OK, Lehman Bros went belly up. Far as I am from wealth, I still find this upsetting. I find it even more upsetting that the Israeli political system currently has about as much credibility with the public as Lehman’s assets had with its creditors. The ruling party’s vote tomorrow for a new leader comes down to a choice for a receiver, which may be why the public is unenthusiastic but prefers corporate lawyer Tzipi Livni – if you can believe polls, which you can’t. My article on the reasons for the bankruptcy is now up at the American Prospect:
Yossi Sarid entered Israel’s parliament 34 years ago as one of two young, rising stars. The other was Ehud Olmert. Today, Olmert is prime minister, but the operative word here is “today.” Last week, the police recommended to prosecutors that Olmert be indicted for bribery, money laundering, and other forms of corruption too numerous for anyone outside the fraud squad to keep track of…

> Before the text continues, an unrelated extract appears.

A (001)-oriented surface of Na₁₄Mg₁₅WO₄₆ (space group #2) was studied in ML-r2SCAN, where its surface energy equals 0.6 J/m².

Sarid, on the other hand, resigned from the Knesset two years ago after a long, principled, and impassioned career… “I felt more than a small measure of apathy, if not to say despair, with the political system,” he told me last week, in the deep melodious voice that can still make a phone conversation hint at a stump speech. “I felt … that the system no longer mobilized the resources of my soul.”
The melancholy last acts of the two careers point to the malaise of Israeli politics. The system itself appears virtually bankrupt, lacking the basic asset of public trust and no longer offering a clear choice between competing ideas.
Read the whole article here, and return to South Jerusalem to comment.
While you attribute at least part of the current stalemate to Bush supposedly being “an idiot”, we also had the super-involved Bill Clinton directly pushing the “strong, able to make an agreement” Arafat and the flexible Barak failing to come up with an agreement. You are quite right that the current lull may only be temporary (G-d forbid!). Going back to the 1920’s the country saw periods of Arab violence which ended up sputtering out partly because of force being used against it (by the British and later by the Israelis) and by exhaustion by the young fighters who carried out most of the violence. Some years later, a new generation of young radicals arises and says “we see why the previous generation failed to drive out the Jews, this time we will get it right!” and they would start a new round of violence, which also would end up sputtering out. There have been numerous cycles of this pattern. Meanwhile, the Arab side hasn’t yet learned that this behavior doesn’t pay, each new cycle thinks it has discovered the magic solution (guerrilla fighters in the 1920’s-30’s), full-scale armed force (1948, 56, 67, 73), the failure of that, return to civil uprising (Intifada 1, late 1980’s), suicide bombings (Intifada 2, 2000-2003), rockets and missiles (2006-today). Meanwhile Israel has only grown and gotten stronger throughout each of these cycles of Arab violence. Maybe some day they will catch on and see that it isn’t working and a more moderate approach will come from the Arab public.